Starting at the line that contains "computed band gap: 0.99 eV", return each line exactly as written until the listing below ends, and return no other line.

⁂

| Compound | Symmetry | Case | Functional | Volume [Å³/atom] |
|---|---|---|---|---|
| Sb₂B₃N₅ | R3m | at 10 GPa | GGA-PBEsol | 9.0 |
| HfSn₃O₈ | Cmmm | - | SevenNet-l3i5 (machine-learned potential) | 12.7 |
| stannite Ag₂ZnSnS₄ | - | - | SevenNet-0 (machine-learned potential) | 23.7 |
| Sn₃ZnO₄ | Pmm2 | - | MACE-MPA-0+D3(BJ) (machine-learned potential) | 18.0 |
Simulation summary

When monoclinic Sc6Zn6SnPb2 in C2/m (at 6 GPa) is calculated with DFT-PBEsol, the calculated Eg is 0.00 eV.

First-principles data

Compound  Symmetry  System  Method  Remark  Result  observed
Al2 C2 Hf3 Ta1  P-6m2, No. 187  -  HSE06  doubtful: it includes the strain energy of another functional's geometry  ΔE vs. P3m1 order 0.731 meV/atom  -
Ba2 O5 Sc2  Pbam, No. 55  under an applied pressure of 4 GPa  RS-DDH  -  strong-absorption edge at α = 10 × 10⁴ cm⁻¹ 6.132 eV; reflectivity R(λ = 589 nm) 10.61 %; RI at 589 nm 1.966; imaginary refractive index (589 nm) 0.000; RI at 193 nm 2.530; imaginary refractive index (193 nm) 0.205  -
Al3 Mg1 Sr2  Cm, No. 8  -  PBEsol  -  average volume per atom 26.0 Å^3/atom  Al3 Mg1 Sr2 (P63/mmc): volume = 29.69 Å³/atom (293 K, diffraction)
Ir2ZnAl  Pm-3m  -  MACE-MPA-0 (machine-learned potential)  -  isotropic aggregate V_S 2.759 km s⁻¹; Debye temperature from elastic constants 383.0 K  -
Au1 S3 Sr1 Y1  P21/m, No. 11  -  WC  doubtful: it includes the strain energy of another functional's geometry  ΔH_f -1.63 eV/atom  -
Se1 Te1  P1, No. 1  uniaxial strain ε = +0.5% along [100]  MN15-L  -  calculated band gap 1.05 eV  unstrained Se0.5Te0.5 (alloy, P3121): optical gap = 0.75 eV (approximate, nominal composition, optical absorption)
Co1 Ge1 Sm1  P4/nmm, No. 129  -  PBEsol  -  DOS near E_F (about ±0.2 eV) 3.413 states/eV per atom; spin polarization P close to the Fermi level 79.08 %; maximum atom-resolved spin moment 5.628 Bohr magnetons  -
In1 Sc2 Ti1  P4/mmm, No. 123  -  LDA  -  DOS near E_F (about ±0.2 eV) 1.156 states/eV per atom; average electron speed at the Fermi level 2.685 10⁵ m/s  -
Al3 Pt1 Ta1 Ti1  P-3m1, No. 164  P-3m1 atomic arrangement with 62% mixed pairs  PET-MAD-S 1.6 (machine-learned potential)  -  isotropic aggregate V_S 3.341 km s⁻¹; Debye temperature from elastic constants 443.5 K  -
Ag3 Hf1 Na1 Te4  P-43m, No. 215  uniaxial strain ε = +2.4% along [001]  HSE06  -  theoretical density 5.728 g/cm³; average distance from each atom to its closest neighbor 2.805 angstrom; shortest Te–X distance (X in the first shell) 2.725 angstrom; longest Te bond length in the first coordination shell 3.075 angstrom; mean transverse normal strain -0.790 %  -
Bi2 Se3  P31c, No. 159  -  r2SCAN+rVV10  doubtful  m_h* (harmonic average over directions) 0.542 mₑ  Bi2 Se3 (R-3m): hole mass = 0.12 m_e
Au2 Sb1 Tl1  P4/mmm, No. 123  -  HSE03  -  DOS near E_F (about ±0.2 eV) 0.383 states/eV per atom; average electron speed at the Fermi level 10.43 10⁵ m/s  -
crystal; space group; functional; remark; E_form [eV atom⁻¹]
Zr2InN; R3m, no. 160; SG4; -; -1.19
KAg2PO4; I-42m, no. 121; PBEsol; -; -1.50
Ti2Te; Cmcm, no. 63; BEEF-vdW; doubtful: it includes the strain energy of another functional's geometry; -0.34
Bi3SbSe3; P21/m; TPSS; doubtful: it includes the strain energy of another functional's geometry; -0.25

Simulation summary

Within r2SCAN+D3(BJ), ScTlTe$_{3}$ (space group Cmc2$_{1}$) is found to have a wavenumber of the lowest-lying optical phonon at the Brillouin zone centre (negative if imaginary) of 22.67 cm^-1.
CdPb3Sn2S6 (space group Pm) (at 1.5 GPa) was studied in r²SCAN, where its wavenumber of the lowest-lying optical phonon at the Brillouin zone centre (negative if imaginary) equals 19.69 cm^-1.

Simulation summary

[r2SCAN] TiNbB3 (Cmcm): enthalpy of formation = -0.99 eV atom⁻¹
[r²SCAN+rVV10] cubic Ca2Sn (Fm-3m): enthalpy of formation = -0.76 eV atom⁻¹
[r2SCAN] hexagonal Ga₃Y₅ (P6₃/mcm, no. 193): enthalpy of formation = -0.58 eV atom⁻¹
[r2SCAN] monoclinic Ta₂Zr₄C₅ (C2/m, no. 12): enthalpy of formation = -0.92 eV atom⁻¹
[r2SCAN] tetragonal Mo₈PbCa₇O₃₂ (I4̄, no. 82): enthalpy of formation = -2.65 eV atom⁻¹
[r2SCAN] monoclinic Ga₇MnAg₈O₁₆ (C2/m, no. 12): enthalpy of formation = -1.42 eV atom⁻¹
[r²SCAN+rVV10] triclinic ReTe₂ (P1̄, no. 2): enthalpy of formation = -0.10 eV atom⁻¹
[HSE06] delafossite AgScO2 (R-3m): enthalpy of formation = -2.39 eV atom⁻¹
[r2SCAN] cubic Al₂Ru₃La₅ (I2₁3, no. 199), no spin: enthalpy of formation = -0.47 eV atom⁻¹
[r2SCAN] tetragonal Dy₂Ba₃O₆ (I4/mmm, no. 139): enthalpy of formation = -3.26 eV atom⁻¹
[r2SCAN] tetragonal Eu₄CaO₅ (I4/m, no. 87): enthalpy of formation = -3.04 eV atom⁻¹
[r2SCAN] tetragonal Ag₃BaSi (P4/nmm, no. 129): enthalpy of formation = -0.23 eV atom⁻¹
[r²SCAN+rVV10] orthorhombic FeReZr (Amm2, no. 38): enthalpy of formation = -0.28 eV atom⁻¹
[r2SCAN] tetragonal Mo₄UNa₄O₁₆ (I4₁/a, no. 88): enthalpy of formation = -2.40 eV atom⁻¹
[r2SCAN] Ta4W5 (I4/mmm): enthalpy of formation = -0.07 eV atom⁻¹
[r2SCAN] monoclinic Bi₂Au (C2/c, no. 15): enthalpy of formation = 0.04 eV atom⁻¹
[PBEsol] tetragonal Ru₂MgSc₃ (P4/mmm, no. 123): enthalpy of formation = -0.44 eV atom⁻¹
[r2SCAN] monoclinic AsSeS (C2/m, no. 12): enthalpy of formation = -0.01 eV atom⁻¹
[r²SCAN+rVV10] K3AuGe4 (Pmmn): enthalpy of formation = -0.30 eV atom⁻¹
[r2SCAN] orthorhombic FeCdO₃ (Pnma, no. 62): enthalpy of formation = -1.34 eV atom⁻¹
[r²SCANh] rhombohedral Sn₁₆Mg₁₅CaO₄₈ (R3, no. 146): enthalpy of formation = -2.31 eV atom⁻¹
[r2SCAN] Zr6ON5 (Cmc21): enthalpy of formation = -2.06 eV atom⁻¹
[r²SCANh] tetragonal SnGa₁₆Zn₇Ge₈N₃₂ (I4̄2m, no. 121): enthalpy of formation = -0.44 eV atom⁻¹
[B3LYP] monoclinic KCd₁₁C₁₂N₂₄ (C2/m, no. 12): enthalpy of formation = 0.09 eV atom⁻¹
[r2SCAN] orthorhombic InCa₂PN₄ (Pmn2₁, no. 31): enthalpy of formation = -0.86 eV atom⁻¹
[HSE06] rhombohedral GaGeSe (R3̄m, no. 166): enthalpy of formation = -0.46 eV atom⁻¹
[r²SCAN+rVV10] tetragonal In₄La₃Ge (I4/mcm, no. 140): enthalpy of formation = -0.74 eV atom⁻¹
[r²SCANh] triclinic AlBi₁₅O₂₄ (P1, no. 1): enthalpy of formation = -1.34 eV atom⁻¹
[r2SCAN] ZrPt (Pm-3m): enthalpy of formation = -0.97 eV atom⁻¹; vs lab value: ZrPt (Cmcm): formation enthalpy -190 kJ/mol
[r2SCAN] Ca2Cu4GaSi3 (P4mm): enthalpy of formation = -0.40 eV atom⁻¹
[r²SCAN+rVV10] cubic Ca₄As₂S (Fd3̄m, no. 227): enthalpy of formation = -1.54 eV atom⁻¹
[HSE06] tri-α-PbO2-type Ta₂ZnO₆: enthalpy of formation = -2.65 eV atom⁻¹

DFT results

tetragonal copper indium germanide (Cu9In2Ge) (P4/mmm, no. 123), (110) biaxial strain, ε = +1%
functional: HSE
computed band gap: 0.00 eV

LiLa2FeO6 (R-3), -3% biaxial strain in the (11-20) plane, other dimensions held
functional: HSE
remark: not the ground state
computed band gap: 2.42 eV

HfZr2Ga4 (Immm)
functional: HSE
computed band gap: 0.00 eV

trigonal HfZrSi2C4 (P3m1, no. 156), (0001) biaxial strain, ε = +3%
functional: LDA
computed band gap: 0.99 eV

PBE gives the (1 1 0) PtNi<sub>5</sub> surface (Pmmm, No. 47) (t<sub>film</sub> = 4.2 Å) a magnetization M of 0.7 μ_B/atom. PBEsol predicts that Be substituting for Al (next to 3 As and 1 P) in Ga2AlPAs2 (Pm) (1 in 4) has a cell parameter a of 6.775 Å, a b lattice parameter of 3.916 Å, a cell parameter along the c axis of 9.645 Å, a mean dopant–neighbour distance over the 4 closest atoms of 2.250 Å and a ΔV<sub>atom</sub>/V<sub>atom</sub> of -2.531 %. PBE gives the point defect As<sub>Ge</sub> (site 2 of 3) in Ge<sub>3</sub>Si<sub>7</sub> (R3m, No. 160) (1 of 9 replaced) a cell parameter a of 3.931 Å, a cell parameter along the c axis of 48.03 Å, a mean dopant–neighbour distance over the 4 closest atoms of 2.452 Å and a ΔV<sub>atom</sub>/V<sub>atom</sub> of -0.097 %. PET-OMAD-S (machine-learned potential) gives Ga<sub>3</sub>AlAs<sub>3</sub>N (Pm, No. 6) a formation energy from the elements of -0.3 eV/atom. PBE gives the (11-20) surface of WC-type NbN (P-6m2) (7.4 Å film) a surface energy γ of 2.9 J/m^2. LDA gives hexagonal WVS2Te2 (P-6m2) (remark: doubtful: it includes the strain energy of another functional's geometry) a formation energy from the elements of -0.6 eV/atom. LDA gives the (1 1 0) CuIn<sub>4</sub> surface (Ccce, No. 68) (t<sub>film</sub> = 10.9 Å) (remark: doubtful: it includes the strain energy of another functional's geometry) a surface energy γ of 0.7 J/m^2. PBE predicts that NbWMoC<sub>3</sub> (P3m1, No. 156) has a DOS near E<sub>F</sub> (about ±0.4 eV) of 0.386 states/eV per atom.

⁂

## Exercise output
computed band gap: 0.99 eV

PBE gives the (1 1 0) PtNi<sub>5</sub> surface (Pmmm, No. 47) (t<sub>film</sub> = 4.2 Å) a magnetization M of 0.7 μ_B/atom. PBEsol predicts that Be substituting for Al (next to 3 As and 1 P) in Ga2AlPAs2 (Pm) (1 in 4) has a cell parameter a of 6.775 Å, a b lattice parameter of 3.916 Å, a cell parameter along the c axis of 9.645 Å, a mean dopant–neighbour distance over the 4 closest atoms of 2.250 Å and a ΔV<sub>atom</sub>/V<sub>atom</sub> of -2.531 %. PBE gives the point defect As<sub>Ge</sub> (site 2 of 3) in Ge<sub>3</sub>Si<sub>7</sub> (R3m, No. 160) (1 of 9 replaced) a cell parameter a of 3.931 Å, a cell parameter along the c axis of 48.03 Å, a mean dopant–neighbour distance over the 4 closest atoms of 2.452 Å and a ΔV<sub>atom</sub>/V<sub>atom</sub> of -0.097 %. PET-OMAD-S (machine-learned potential) gives Ga<sub>3</sub>AlAs<sub>3</sub>N (Pm, No. 6) a formation energy from the elements of -0.3 eV/atom. PBE gives the (11-20) surface of WC-type NbN (P-6m2) (7.4 Å film) a surface energy γ of 2.9 J/m^2. LDA gives hexagonal WVS2Te2 (P-6m2) (remark: doubtful: it includes the strain energy of another functional's geometry) a formation energy from the elements of -0.6 eV/atom. LDA gives the (1 1 0) CuIn<sub>4</sub> surface (Ccce, No. 68) (t<sub>film</sub> = 10.9 Å) (remark: doubtful: it includes the strain energy of another functional's geometry) a surface energy γ of 0.7 J/m^2. PBE predicts that NbWMoC<sub>3</sub> (P3m1, No. 156) has a DOS near E<sub>F</sub> (about ±0.4 eV) of 0.386 states/eV per atom.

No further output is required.